Initialize the class.

Source code in sleap_nn/architectures/encoder_decoder.py

def __init__(
    self,
    x_in_shape: int,
    current_stride: int,
    upsampling_stride: int = 2,
    up_interpolate: bool = True,
    interp_method: Text = "bilinear",
    refine_convs: int = 2,
    refine_convs_filters: int = 64,
    refine_convs_kernel_size: int = 3,
    refine_convs_use_bias: bool = True,
    refine_convs_batch_norm: bool = False,
    refine_convs_batch_norm_before_activation: bool = True,
    refine_convs_activation: Text = "relu",
    transpose_convs_filters: int = 64,
    transpose_convs_kernel_size: int = 3,
    transpose_convs_use_bias: bool = True,
    transpose_convs_batch_norm: bool = True,
    transpose_convs_batch_norm_before_activation: bool = True,
    transpose_convs_activation: Text = "relu",
    feat_concat: bool = True,
    prefix: Text = "",
) -> None:
    """Initialize the class."""
    super().__init__()

————

| Task instructions |
A. Decide whether each statement below agrees with the source code excerpt for the __init__ method. Reply yes or no to each and quote the deciding words exactly.
(i) The parameter refine_convs_batch_norm is True by default.
(ii) The default value of transpose_convs_filters is 64.
(iii) The parameter feat_concat defaults to False.
B. Using the source code excerpt for the __init__ method, answer these questions.
(i) What file path is given for the source code?
(ii) Which two parameters typed as int have no default value?
(iii) What is the default value of interp_method?

| Information |
————

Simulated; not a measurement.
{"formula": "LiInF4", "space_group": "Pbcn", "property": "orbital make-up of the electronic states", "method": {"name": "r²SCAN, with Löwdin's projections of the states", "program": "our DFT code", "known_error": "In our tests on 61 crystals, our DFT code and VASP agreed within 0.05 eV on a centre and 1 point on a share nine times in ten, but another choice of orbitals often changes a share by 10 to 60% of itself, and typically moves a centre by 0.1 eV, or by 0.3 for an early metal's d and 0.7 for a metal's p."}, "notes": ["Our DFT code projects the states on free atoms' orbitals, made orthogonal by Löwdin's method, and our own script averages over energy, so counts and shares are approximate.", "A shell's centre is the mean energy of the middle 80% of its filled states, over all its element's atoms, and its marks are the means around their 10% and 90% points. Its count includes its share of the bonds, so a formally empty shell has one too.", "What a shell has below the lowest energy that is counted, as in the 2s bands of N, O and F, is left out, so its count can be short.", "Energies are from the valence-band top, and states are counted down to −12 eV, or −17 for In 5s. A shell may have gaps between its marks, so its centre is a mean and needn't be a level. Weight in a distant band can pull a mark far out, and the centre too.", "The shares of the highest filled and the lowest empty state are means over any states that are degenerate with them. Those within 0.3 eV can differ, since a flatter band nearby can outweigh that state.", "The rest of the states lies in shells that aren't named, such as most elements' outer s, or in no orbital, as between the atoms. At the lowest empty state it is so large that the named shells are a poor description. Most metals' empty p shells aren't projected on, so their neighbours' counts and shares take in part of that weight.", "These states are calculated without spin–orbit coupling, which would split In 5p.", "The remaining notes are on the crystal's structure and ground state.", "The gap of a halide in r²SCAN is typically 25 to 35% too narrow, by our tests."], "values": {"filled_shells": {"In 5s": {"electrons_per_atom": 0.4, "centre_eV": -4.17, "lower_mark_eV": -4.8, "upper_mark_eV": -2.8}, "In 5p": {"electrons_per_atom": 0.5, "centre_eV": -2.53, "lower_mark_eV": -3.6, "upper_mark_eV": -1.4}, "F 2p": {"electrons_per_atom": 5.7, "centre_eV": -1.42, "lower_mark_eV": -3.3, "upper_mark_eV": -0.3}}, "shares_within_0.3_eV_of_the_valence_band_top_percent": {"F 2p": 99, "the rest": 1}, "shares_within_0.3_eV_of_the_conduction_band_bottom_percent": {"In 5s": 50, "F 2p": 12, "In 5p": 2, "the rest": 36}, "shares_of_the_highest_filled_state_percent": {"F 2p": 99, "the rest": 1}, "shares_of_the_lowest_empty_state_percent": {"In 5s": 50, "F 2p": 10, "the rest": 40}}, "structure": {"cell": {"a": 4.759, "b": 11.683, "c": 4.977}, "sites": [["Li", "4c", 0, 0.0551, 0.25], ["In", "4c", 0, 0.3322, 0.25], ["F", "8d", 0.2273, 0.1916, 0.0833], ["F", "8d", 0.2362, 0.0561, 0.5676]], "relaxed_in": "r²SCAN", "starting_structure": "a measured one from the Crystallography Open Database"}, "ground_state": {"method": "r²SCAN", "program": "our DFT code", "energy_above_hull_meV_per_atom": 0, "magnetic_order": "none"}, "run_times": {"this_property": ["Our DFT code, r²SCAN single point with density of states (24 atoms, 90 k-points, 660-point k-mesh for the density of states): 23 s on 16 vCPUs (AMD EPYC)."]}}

————

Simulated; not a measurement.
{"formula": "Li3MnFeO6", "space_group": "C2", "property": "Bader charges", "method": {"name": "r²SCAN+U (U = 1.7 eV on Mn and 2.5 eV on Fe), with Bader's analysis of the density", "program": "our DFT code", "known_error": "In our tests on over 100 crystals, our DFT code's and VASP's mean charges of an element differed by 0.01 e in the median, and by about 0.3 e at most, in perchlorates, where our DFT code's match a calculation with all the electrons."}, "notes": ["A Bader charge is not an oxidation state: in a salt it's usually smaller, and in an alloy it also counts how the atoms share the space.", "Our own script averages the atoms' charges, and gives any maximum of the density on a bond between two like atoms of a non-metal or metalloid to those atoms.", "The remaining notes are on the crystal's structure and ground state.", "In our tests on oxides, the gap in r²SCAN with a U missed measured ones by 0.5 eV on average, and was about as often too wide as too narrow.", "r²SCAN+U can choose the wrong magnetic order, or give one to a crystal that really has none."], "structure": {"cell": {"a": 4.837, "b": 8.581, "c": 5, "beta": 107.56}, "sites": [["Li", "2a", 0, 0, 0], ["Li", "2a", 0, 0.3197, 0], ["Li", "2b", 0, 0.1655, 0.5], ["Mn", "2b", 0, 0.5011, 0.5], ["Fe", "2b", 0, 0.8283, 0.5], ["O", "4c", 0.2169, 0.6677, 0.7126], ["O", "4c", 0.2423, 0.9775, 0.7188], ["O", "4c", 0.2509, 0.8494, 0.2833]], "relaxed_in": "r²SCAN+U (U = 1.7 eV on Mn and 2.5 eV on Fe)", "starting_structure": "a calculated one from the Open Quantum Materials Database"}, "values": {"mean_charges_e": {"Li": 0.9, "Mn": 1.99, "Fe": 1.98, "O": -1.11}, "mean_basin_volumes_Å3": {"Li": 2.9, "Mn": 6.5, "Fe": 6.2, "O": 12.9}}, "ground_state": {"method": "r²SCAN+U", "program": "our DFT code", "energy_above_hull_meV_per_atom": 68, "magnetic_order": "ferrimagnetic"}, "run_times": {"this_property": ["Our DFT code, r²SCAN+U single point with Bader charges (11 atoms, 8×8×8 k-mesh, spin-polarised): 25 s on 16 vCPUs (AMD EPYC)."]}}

————

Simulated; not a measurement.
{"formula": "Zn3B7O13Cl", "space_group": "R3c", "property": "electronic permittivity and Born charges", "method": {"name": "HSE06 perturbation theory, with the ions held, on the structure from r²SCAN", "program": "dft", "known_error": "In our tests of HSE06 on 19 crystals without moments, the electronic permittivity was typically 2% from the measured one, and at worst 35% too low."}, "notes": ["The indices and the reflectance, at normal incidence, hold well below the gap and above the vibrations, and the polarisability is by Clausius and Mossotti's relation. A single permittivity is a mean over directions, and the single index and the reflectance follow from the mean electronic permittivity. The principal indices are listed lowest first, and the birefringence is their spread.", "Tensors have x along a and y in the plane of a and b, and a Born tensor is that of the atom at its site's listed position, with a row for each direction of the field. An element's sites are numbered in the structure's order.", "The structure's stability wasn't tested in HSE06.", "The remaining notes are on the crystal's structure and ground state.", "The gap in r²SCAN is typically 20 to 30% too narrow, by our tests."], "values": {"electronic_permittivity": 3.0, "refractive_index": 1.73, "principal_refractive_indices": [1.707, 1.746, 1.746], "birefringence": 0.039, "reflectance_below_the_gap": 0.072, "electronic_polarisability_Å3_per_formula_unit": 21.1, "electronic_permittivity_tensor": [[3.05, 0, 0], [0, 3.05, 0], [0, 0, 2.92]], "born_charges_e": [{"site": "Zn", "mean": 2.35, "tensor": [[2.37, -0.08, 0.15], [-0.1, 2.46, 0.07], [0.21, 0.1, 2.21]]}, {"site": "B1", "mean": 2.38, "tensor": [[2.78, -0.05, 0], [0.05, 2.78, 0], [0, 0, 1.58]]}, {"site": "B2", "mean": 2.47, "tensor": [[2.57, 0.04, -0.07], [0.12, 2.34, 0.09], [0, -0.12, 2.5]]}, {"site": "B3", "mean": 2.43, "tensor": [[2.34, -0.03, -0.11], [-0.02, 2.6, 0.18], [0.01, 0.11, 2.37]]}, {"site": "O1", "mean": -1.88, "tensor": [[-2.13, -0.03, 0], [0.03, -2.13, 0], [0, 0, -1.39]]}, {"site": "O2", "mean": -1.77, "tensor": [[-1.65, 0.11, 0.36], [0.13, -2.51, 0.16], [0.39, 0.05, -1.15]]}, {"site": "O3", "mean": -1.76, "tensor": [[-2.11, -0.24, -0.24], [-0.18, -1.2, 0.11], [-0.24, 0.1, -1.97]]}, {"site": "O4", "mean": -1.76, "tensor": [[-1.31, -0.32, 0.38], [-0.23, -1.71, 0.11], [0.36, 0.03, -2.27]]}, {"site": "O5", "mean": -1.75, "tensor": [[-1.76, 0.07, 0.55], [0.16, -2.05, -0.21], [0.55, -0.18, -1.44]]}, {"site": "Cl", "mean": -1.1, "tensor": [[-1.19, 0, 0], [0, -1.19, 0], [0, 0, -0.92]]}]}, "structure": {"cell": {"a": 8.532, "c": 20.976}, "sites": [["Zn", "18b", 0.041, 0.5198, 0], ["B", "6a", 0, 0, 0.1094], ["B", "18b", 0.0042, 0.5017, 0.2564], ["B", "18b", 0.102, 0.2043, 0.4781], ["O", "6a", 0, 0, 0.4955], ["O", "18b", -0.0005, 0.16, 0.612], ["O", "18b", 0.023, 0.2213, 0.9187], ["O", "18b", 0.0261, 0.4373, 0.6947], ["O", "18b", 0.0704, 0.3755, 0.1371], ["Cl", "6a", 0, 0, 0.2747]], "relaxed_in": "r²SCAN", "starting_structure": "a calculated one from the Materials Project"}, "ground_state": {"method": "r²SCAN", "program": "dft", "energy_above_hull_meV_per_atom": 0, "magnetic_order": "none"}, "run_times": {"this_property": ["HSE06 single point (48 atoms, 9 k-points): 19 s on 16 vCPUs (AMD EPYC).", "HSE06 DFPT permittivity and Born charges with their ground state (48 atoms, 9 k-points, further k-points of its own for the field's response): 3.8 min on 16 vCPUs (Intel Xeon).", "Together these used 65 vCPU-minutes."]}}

————

| Replies |
A.
(i) No: "refine_convs_batch_norm: bool = False"
(ii) Yes: "transpose_convs_filters: int = 64"
(iii) No: "feat_concat: bool = True"

B.
(i) sleap_nn/architectures/encoder_decoder.py
(ii) x_in_shape and current_stride
(iii) "bilinear"